Former US Marine Corps pilot Daniel Dugan will be extradited from Australia to the United States over allegations that he illegally trained Chinese airmen. Australia’s Attorney General Mark Dreyfus approved the extradition on Monday, ending the Boston-born 55-year-old’s nearly two-year attempt to avoid being returned to the United States.
Duggan, who served in the Marine Corps for 12 years before immigrating to Australia and renouncing his US citizenship, has been in a maximum security prison since he was arrested in 2022 at his family home in the state of New South Wales.
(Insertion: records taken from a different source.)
Simulation summary

Crystal, Space group, experimental value, Functional, Result
IrPtZn2, P4/mmm, -, r2SCAN, Ir 5d PDOS at E_F (states/eV/Ir atom) 0.40; Pt 5d PDOS at E_F (states/eV/Pt atom) 0.21; Zn 3d PDOS at E_F (states/eV/Zn atom) 0.014
monoclinic K₃Ca₂NbO₆, "C2/m, No. 12", -, r2SCAN, average volume per atom 15 A^3/atom
K3Tl3NiBr8, R-3m, -, r2SCAN+U+rVV10, E_f -1.2 eV atom⁻¹
rhombohedral Sr₂BiIn₃O₈, "R3m, No. 160", -, r2SCAN, m* of holes parallel to the (001) plane 5.5 mₑ; hole eff. mass (c direction) 0.48 mₑ
rhombohedral Ti₂GaN, "R3m, No. 160", -, r2SCAN, L* 75; CIELAB a* 0.00; CIELAB b* -1; chroma in the CIE L*a*b* colour space 1
Cu6ZnO8, Fm-3m, -, r2SCAN, size of the Zn NMR quadrupolar coupling C_Q 3.28 MHz; position of the highest-frequency peak in the zinc NQR spectrum 0.968 MHz; principal EFG component V_zz at the O site -10.5 ×10²¹ V/m²; η_Q(O) 0.25; size of the O NMR quadrupolar coupling C_Q 6.51 MHz; position of the highest-frequency peak in the oxygen NQR spectrum 1.93 MHz
SrCaSi2, Pmc21, -, r2SCAN, L* 72; CIELAB a* -3; CIELAB b* 9; chroma in the CIE L*a*b* colour space 10
tetragonal AcScO₂Se, "P4mm, No. 99", -, r2SCAN, E_f -3.3 eV atom⁻¹
monoclinic Zn₂Cr₂O₇, "Cm, No. 8", -, r2SCAN+U, saturation magnetic polarisation J_s 0.18 T
monoclinic FeSi₂ (iron disilicide), "C2/m, No. 12", FeSi2 (Cmce): bulk modulus = 243.5 GPa, r2SCAN, bulk modulus B 176 GPa
monoclinic Ba₃Pt₂Sn₄, "C2/m, No. 12", -, r2SCAN, "Drude plasma frequency 2.96 eV; root-mean-square Fermi velocity 4.79 ×10⁵ m/s; figure of merit ρ_0λ 31.2 ×10⁻¹⁶ Ω m²; ω_p,min 0.96 eV; ω_p,max 3.90 eV; best-axis ρλ 17.1 ×10⁻¹⁶ Ω m²"
monoclinic RbKMnCl₄, "P2₁/m, No. 11", -, r2SCAN+U+rVV10, principal EFG component V_zz at the Rb site -1.68 ×10²¹ V/m²; η_Q(Rb) 0.38; size of the Rb NMR quadrupolar coupling C_Q 5.42 MHz; position of the highest-frequency peak in the rubidium NQR spectrum 2.78 MHz; principal EFG component V_zz at the K site -1.09 ×10²¹ V/m²; η_Q(K) 0.66
orthorhombic La₂Mg₃Sn₄, "Cmce, No. 64", -, r2SCAN, average volume per atom 27 A^3/atom
hexagonal Sc₆IrSn₂, "P6̄2m, No. 189", -, r2SCAN, wavelength of the dip in R(λ) 430 nm; reflectivity at the dip wavelength 38 %
cubic Y₄Bi₃, "I4̄3d, No. 220", -, r2SCAN+rVV10, computed energy gap 0.0 eV
monoclinic Tl₂InCrBr₆, "P2₁/c, No. 14", -, r2SCAN+U+rVV10, average QTAIM charge of Tl 0.71 e; average QTAIM charge of In 0.83 e; average QTAIM charge of Cr 1.45 e; average QTAIM charge of Br -0.62 e
monoclinic Zn₂MoO₄(TeO₃), "P2₁, No. 4", -, r2SCAN, 44 component of the elastic stiffness tensor in Voigt notation 28.4 GPa; 55 component of the elastic stiffness tensor in Voigt notation 25.2 GPa; 66 component of the elastic stiffness tensor in Voigt notation 29.8 GPa; 15 component of the elastic stiffness tensor in Voigt notation 8.2 GPa; 25 component of the elastic stiffness tensor in Voigt notation 10.4 GPa; 35 component of the elastic stiffness tensor in Voigt notation 9.9 GPa
monoclinic C₂H₄N₄O₃S, "P2₁/c, No. 14", -, r2SCAN+rVV10, E_hull 451 meV atom⁻¹; atomization energy per atom 4.18 eV atom⁻¹; theoretical density 1.90 g/cm³
rhombohedral Cs₂Zn₃NpF₁₂, "R3̄m, No. 166", -, r2SCAN+U, "unsigned on-site spin magnetic moment (Np, w/ SOC) 2.46 μ_B; net spin magnetic moment including spin–orbit interaction 2.87 μB per formula unit"
rhombohedral ErPuI₆, "R3̄, No. 148", -, r2SCAN+rVV10, c-axis electron effective mass 38 mₑ
triclinic MgTi₃V₅O₁₆, "P1, No. 1", -, r2SCAN+U, average volume per atom 11 A^3/atom
monoclinic Sr₄RhAg₂, "C2/m, No. 12", -, r2SCAN, average QTAIM charge of Sr 1.17 e; average QTAIM charge of Rh -2.31 e; average QTAIM charge of Ag -1.17 e
Y2AgAu3, P4mm, -, r2SCAN, imaginary part of the interband dielectric function at 0.5 eV 12; imaginary part of the interband dielectric function at 0.75 eV 9.9; imaginary part of the interband dielectric function at 1 eV 11; imaginary part of the interband dielectric function at 1.25 eV 15; imaginary part of the interband dielectric function at 1.5 eV 19; imaginary part of the interband dielectric function at 2 eV 20
pyrochlore Er₂Mn₂O₇, -, -, r2SCAN+U shifted to the HSE06 gap, α_direct at λ = 589 nm 0.00 per μm; theoretical maximum power conversion efficiency of a 0.5 μm thick solar cell from direct absorption 7.6 %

He is the father of six children.
Dreyfus confirmed in a statement Monday that he had approved the extradition, but did not say when Duggan would be transferred to the United States.
Warwick Ponder/Handout via REUTERS
“Duggan was given the opportunity to explain why he should not be released to the United States. In reaching my decision, I took into consideration all of the material before me,” Dreyfus said in the statement.
In May, a Sydney judge ruled Duggan could be extradited to the United States, leaving an appeal to the attorney general as Duggan’s last hope of remaining in Australia. In a 2016 indictment from the United States District Court in Washington, D.C., unsealed in late 2022, prosecutors said Duggan conspired with others to provide training to Chinese military pilots in 2010 and 2012, and possibly on other occasions, without apply for the appropriate license.
Prosecutors say he received payments totaling the equivalent of $61,000 and international travel from another conspirator for what was sometimes described as “personal development training.”
If convicted, Duggan faces up to 60 years in prison.
He denies the allegations. “We feel abandoned by the Australian government and deeply disappointed that they have completely failed in their duty to protect an Australian family,” his wife, Saffrine Duggan, said in a statement Monday. “We are now considering our options.”